[Haskell-cafe] invalid character encoding

Sat Mar 19 01:10:12 EST 2005

Glynn Clements wrote:

> OK, so the intermediate string will be nonsense if ISO-8859-1 isn't
> the correct encoding, but that doesn't actually matter a lot of the
> time; frequently, you're just grabbing a "blob" of data from one
> function and passing it to another.

Yes. Of course, this also means that Strings representing non-ASCII 
filenames will *always* be nonsense on Mac OS X and other UTF8-based 
platforms.

> The problems will only appear once you start dealing with fallible or
> non-reversible encodings such as UTF-8 or ISO-2022.

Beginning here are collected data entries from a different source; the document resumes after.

F1 -0.00069 0.00047 -0.00258
F2 0.00091 -0.00089 -0.00300
F3 0.00923 -0.00755 -0.00869
F4 0.00134 0.00453 0.00435
F5 0.00168 -0.00066 -0.00287
F6 -0.00113 0.00072 -0.00301
F7 0.00238 0.00090 -0.00256
F8 -0.00149 0.00637 -0.00639
F9 0.00104 -0.00075 -0.00310
F10 0.00126 -0.00060 -0.00326
F11 -0.00118 0.00047 -0.00331
F12 0.00483 -0.00031 0.01638
F13 -0.00173 0.00020 -0.00329
F14 -0.00120 0.00117 -0.00312
F15 -0.00167 0.00012 -0.00270
F16 0.00114 -0.00061 -0.00269
F17 0.00096 0.00104 0.00562
F18 0.01557 -0.00733 -0.01752
F19 0.00114 -0.00079 -0.00306
F20 -0.00098 0.00068 -0.00283
F21 0.00165 -0.00126 -0.00312
F22 -0.00387 -0.00126 -0.00208
F23 0.00151 -0.00091 -0.00310
F24 0.00113 -0.00137 -0.00305
F25 -0.00149 0.00035 -0.00335
F26 0.00672 -0.00487 0.01691
F27 -0.00111 0.00183 -0.00337
F28 -0.00141 0.00053 -0.00318
Ni1 -0.00187 0.00177 -0.01695
Ni2 0.00215 -0.01995 -0.04164
Ni3 -0.00051 0.00041 0.00592
Ni4 0.01183 0.00565 -0.03952
Ni5 0.00034 -0.00045 0.00621
Ni6 -0.00014 0.00021 0.00586
Ni7 0.01628 0.00700 -0.03789
Ni8 -0.00363 0.00151 0.00529
Fe1 0.00130 0.00062 -0.02617
Fe2 0.00110 -0.00048 0.00655
Fe3 0.00089 -0.00043 0.00593
Fe4 -0.00122 0.00115 0.00566
Fe5 -0.00066 -0.00037 0.00794
Fe6 0.00179 -0.00047 0.00389
Fe7 -0.04188 0.02715 -0.06528
Fe8 0.00088 -0.00084 0.00681
Fe9 0.00102 0.00160 0.00340
Fe10 -0.00117 0.00063 0.00649
O1 -0.00888 -0.02023 0.19975
O2 0.00466 0.01172 -0.01092
O3 -0.00665 0.00439 0.02849
O4 -0.01018 -0.01077 -0.00793

O2 moved by 0.01500 -0.00005 -0.00004; energy -116547.076039
F1 -0.00013 0.00109 -0.00089
F2 -0.00052 -0.00023 0.00020
F3 0.00173 -0.01516 -0.00179
F4 -0.00085 0.00047 0.00047
F5 0.00059 0.00008 0.00025
F6 -0.00004 0.00008 -0.00004
F7 0.00009 0.00398 -0.00149
F8 0.00080 0.00039 -0.00001
F9 0.00021 -0.00016 -0.00009
F10 0.00018 0.00004 -0.00030
F11 -0.00012 -0.00049 -0.00061
F12 0.00058 -0.00716 -0.00577
F13 -0.00011 0.00021 0.00004
F14 -0.00010 0.00047 -0.00004
F15 0.00363 -0.00114 0.00576
F16 0.00023 0.00023 0.00041
F17 0.03747 -0.00085 0.00602
F18 0.00042 0.00064 -0.00028
F19 0.00009 -0.00016 0.00001
F20 0.00014 -0.00006 0.00022
F21 0.00175 -0.00763 -0.01050
F22 -0.00048 -0.00037 0.00009
F23 0.00022 -0.00013 -0.00015
F24 0.00003 -0.00060 0.00001
F25 0.00012 -0.00029 -0.00034
F26 0.00346 -0.00060 0.00228
F27 -0.00048 0.00044 -0.00031
F28 -0.00030 -0.00013 -0.00010
Ni1 0.01128 0.00314 0.00017
Ni2 -0.00285 -0.00027 -0.00288
Ni3 -0.00007 0.00014 0.00009
Ni4 -0.00234 -0.00242 -0.00113
Ni5 -0.00009 -0.00024 0.00047
Ni6 -0.00324 -0.00021 0.00051
Ni7 0.03785 -0.01560 0.02394
Ni8 -0.00049 0.00041 -0.00040
Fe1 0.00374 0.00094 -0.00120
Fe2 0.00020 -0.00014 0.00016
Fe3 0.00019 0.00003 -0.00028
Fe4 -0.00065 0.00281 -0.00156
Fe5 0.01144 0.00532 0.00537
Fe6 -0.00004 -0.00023 -0.00011
Fe7 0.02858 0.01731 -0.02063
Fe8 0.00026 -0.00027 0.00056
Fe9 0.01607 0.00147 -0.01087
Fe10 -0.00032 0.00005 0.00026
O1 -0.00664 0.00428 -0.00482
O2 -0.15023 -0.02252 0.00297
O3 0.00112 0.00832 0.01096
O4 0.00765 0.02475 0.00531

O2 moved by -0.01500 0.00005 0.00004; energy -116547.076099
F1 0.00122 -0.00184 0.00257
F2 0.00003 -0.00014 0.00006
F3 -0.00056 0.01272 0.00128
F4 0.00030 0.00027 -0.00064
F5 0.00051 0.00013 0.00046
F6 -0.00001 0.00006 0.00014
F7 0.00162 -0.00027 0.00221
F8 -0.00019 0.00018 0.00013
F9 0.00018 -0.00013 0.00010
F10 0.00016 0.00010 -0.00009
F11 0.00019 0.00003 0.00031
F12 -0.00120 0.00575 0.00836
F13 0.00001 0.00025 0.00024
F14 -0.00003 0.00042 0.00015
F15 -0.00441 -0.00040 -0.00507
F16 -0.00008 -0.00005 0.00034
F17 -0.03593 0.00115 -0.00424
F18 -0.00023 -0.00031 0.00056
F19 0.00002 -0.00013 0.00019
F20 0.00021 -0.00010 0.00041
F21 -0.00127 0.00752 0.01029
F22 -0.00021 -0.00013 0.00013
F23 0.00011 -0.00008 0.00006
F24 -0.00003 -0.00061 0.00020
F25 -0.00097 -0.00044 -0.00031
F26 -0.00331 0.00283 -0.00244
F27 -0.00047 0.00032 -0.00010
F28 -0.00022 -0.00018 0.00010
Ni1 -0.01149 -0.00129 -0.00305
Ni2 0.00547 0.00096 -0.00120
Ni3 -0.00004 0.00012 -0.00029
Ni4 0.00189 0.00150 0.00098
Ni5 -0.00016 -0.00015 -0.00005
Ni6 0.00376 0.00017 -0.00057
Ni7 -0.03565 0.01481 -0.02457
Ni8 -0.00007 0.00032 -0.00092
Fe1 -0.00312 -0.00054 -0.00161
Fe2 0.00014 -0.00012 -0.00025
Fe3 -0.00024 0.00020 -0.00068
Fe4 -0.00035 -0.00157 0.00047
Fe5 -0.01122 -0.00860 -0.00394
Fe6 -0.00035 -0.00025 -0.00058
Fe7 -0.03233 -0.02092 0.01919
Fe8 0.00023 -0.00022 0.00016
Fe9 -0.01045 0.00044 0.00681
Fe10 -0.00026 0.00001 -0.00015
O1 0.00718 -0.00421 0.00879
O2 0.14584 0.02261 -0.00561
O3 -0.00218 -0.00774 -0.00610
O4 -0.01205 -0.02242 -0.00225

O2 moved by -0.00649 0.01352 -0.00001; energy -116547.075942
F1 -0.00049 0.00205 -0.00222
F2 -0.00018 -0.00032 0.00012
F3 -0.01519 0.03069 -0.00651
F4 -0.00011 0.00081 0.00021
F5 0.00049 0.00014 0.00051
F6 0.00002 0.00004 0.00018
F7 0.00247 0.00401 0.00204
F8 0.00018 0.00074 0.00014
F9 0.00013 -0.00010 0.00015
F10 0.00013 0.00007 -0.00004
F11 0.00007 0.00015 -0.00006
F12 -0.00726 -0.00172 0.00958
F13 -0.00002 0.00017 0.00027
F14 -0.00001 0.00041 0.00020
F15 0.00085 -0.00154 0.00179
F16 0.00005 0.00026 0.00037
F17 -0.01360 -0.00445 0.00146
F18 0.00036 -0.00045 -0.00009
F19 0.00001 -0.00011 0.00024
F20 0.00022 -0.00010 0.00045
F21 -0.00741 -0.00363 0.00963
F22 -0.00035 -0.00054 0.00036
F23 0.00012 -0.00008 0.00012
F24 -0.00003 -0.00056 0.00025
F25 -0.00065 -0.00064 0.00014
F26 -0.00242 0.00522 -0.00222
F27 -0.00040 0.00037 -0.00005
F28 -0.00020 -0.00019 0.00015
Ni1 -0.00359 0.03633 0.01657
Ni2 0.00217 -0.00330 -0.00114
Ni3 -0.00003 0.00012 -0.00038
Ni4 -0.00135 -0.00253 0.00086
Ni5 -0.00025 -0.00005 -0.00008
Ni6 0.00174 -0.00267 -0.00097
Ni7 -0.03020 0.02993 -0.02743
Ni8 -0.00038 0.00042 -0.00104
Fe1 -0.00034 0.00360 -0.00229
Fe2 0.00014 -0.00011 -0.00034
Fe3 -0.00014 0.00011 -0.00074
Fe4 0.00085 0.00092 0.00061
Fe5 -0.00066 0.03270 0.03184
Fe6 -0.00006 -0.00034 -0.00071
Fe7 0.00991 0.00852 -0.00875
Fe8 0.00021 -0.00023 0.00006
Fe9 -0.00092 0.01030 -0.00343
Fe10 -0.00025 0.00000 -0.00025
O1 0.00514 0.00501 -0.00608
O2 0.04025 -0.16325 -0.01869
O3 0.00527 -0.00579 0.00753
O4 0.01568 0.01968 -0.00237

O2 moved by 0.00649 -0.01352 0.00001; energy -116547.075945
F1 0.00157 -0.00279 0.00384
F2 -0.00030 -0.00005 0.00014
F3 0.01655 -0.03359 0.00613
F4 -0.00043 -0.00009 -0.00038
F5 0.00060 0.00007 0.00021
F6 -0.00007 0.00011 -0.00009
F7 -0.00081 -0.00046 -0.00132
F8 0.00042 -0.00016 -0.00002
F9 0.00026 -0.00018 -0.00015
F10 0.00021 0.00006 -0.00034
F11 -0.00001 -0.00061 -0.00025
F12 0.00646 0.00010 -0.00696
F13 -0.00010 0.00029 0.00001
F14 -0.00011 0.00047 -0.00009
F15 -0.00157 -0.00001 -0.00096
F16 0.00010 -0.00006 0.00038
F17 0.01473 0.00464 0.00024
F18 -0.00017 0.00076 0.00038
F19 0.00010 -0.00017 -0.00007
F20 0.00013 -0.00006 0.00018
F21 0.00794 0.00376 -0.00969
F22 -0.00035 0.00003 -0.00014
F23 0.00020 -0.00013 -0.00017
F24 0.00003 -0.00065 -0.00004
F25 -0.00021 -0.00009 -0.00078
F26 0.00268 -0.00284 0.00211
F27 -0.00055 0.00040 -0.00036
F28 -0.00029 -0.00012 -0.00014
Ni1 0.00365 -0.03067 -0.01694
Ni2 0.00055 0.00419 -0.00292
Ni3 -0.00008 0.00015 0.00019
Ni4 0.00090 0.00165 -0.00103
Ni5 0.00001 -0.00033 0.00049
Ni6 -0.00123 0.00258 0.00089
Ni7 0.03277 -0.03054 0.02698
Ni8 -0.00018 0.00030 -0.00029
Fe1 0.00097 -0.00320 -0.00053
Fe2 0.00020 -0.00016 0.00026
Fe3 0.00009 0.00012 -0.00022
Fe4 -0.00186 0.00039 -0.00167
Fe5 -0.00012 -0.03824 -0.03277
Fe6 -0.00033 -0.00014 0.00003
Fe7 -0.01105 -0.00998 0.00498
Fe8 0.00028 -0.00026 0.00067
Fe9 0.00579 -0.00915 0.00018
Fe10 -0.00034 0.00007 0.00035
O1 -0.00473 -0.00490 0.01010
O2 -0.04607 0.16072 0.01697
O3 -0.00628 0.00621 -0.00281
O4 -0.01998 -0.01739 0.00538

O2 moved by -0.00111 -0.00084 0.01493; energy -116547.075766
F1 0.00117 -0.00376 0.00316
F2 -0.00117 0.00027 0.00306
F3 -0.00622 0.00056 -0.01579
F4 -0.00194 0.00099 0.00291
F5 -0.00056 0.00083 0.00349
F6 0.00105 -0.00057 0.00302
F7 0.00080 0.00130 -0.00239
F8 0.00165 -0.00063 0.00359
F9 -0.00093 0.00059 0.00313
F10 -0.00089 0.00071 0.00280
F11 0.00153 -0.00025 0.00290
F12 -0.00644 0.00424 0.00709
F13 0.00109 -0.00046 0.00324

In what way is ISO-2022 non-reversible? Is it possible that a ISO-2022 
file name that is converted to Unicode cannot be converted back any 
more (assuming you know for sure that it was ISO-2022 in the first 
place)?

> Of course, it's quite possible that the only test cases will be people
> using UTF-8-only (or even ASCII-only) systems, in which case you won't
> see any problems.

I'm kind of hoping that we can just ignore a problem that is so rare 
that a large and well-known project like GTK2 can get away with 
ignoring it. Also, IIRC, Java strings are supposed to be unicode, too - 
how do they deal with the problem?

>> So we can't do Unicode-based I18N because there exist a few unix
>> systems with messed-up file systems?
>
> Declaring such systems to be "messed up" won't make the problems go
> away. If a design doesn't work in reality, it's the fault of the
> design, not of reality.

In general, yes. But we're not talking about all of reality here, we're 
talking about one small part of reality - the question is, can the part 
of reality where the design doesn't work be ignored?

For example, as soon as we use any kind of path names in our APIs, we 
are ignoring reality on good old "Classic" Mac OS (may it rest in 
piece). Path names don't always uniquely denote a file there (although 
they do most of the time). People writing cross-platform software have 
been ignoring this fact for a long time now.

I think that if we wait long enough, the filename encoding problems 
will become irrelevant and we will live in an ideal world where unicode 
actually works. Maybe next year, maybe only in ten years. And while we 
are arguing about how far we are from that ideal world, we should think 
about alternatives. The current hack is really just a hack, and I don't 
want to see this hack become the new accepted standard.

Do we have other alternatives? Preferably something that provides other 
advantages over a unicode String than just making things work on 
systems that many users never encounter, otherwise almost no one will 
bother to use it. So maybe we should start looking for _other_ reasons 
to represent file names and paths by an abstract datatype or something?

Cheers,

Wolfgang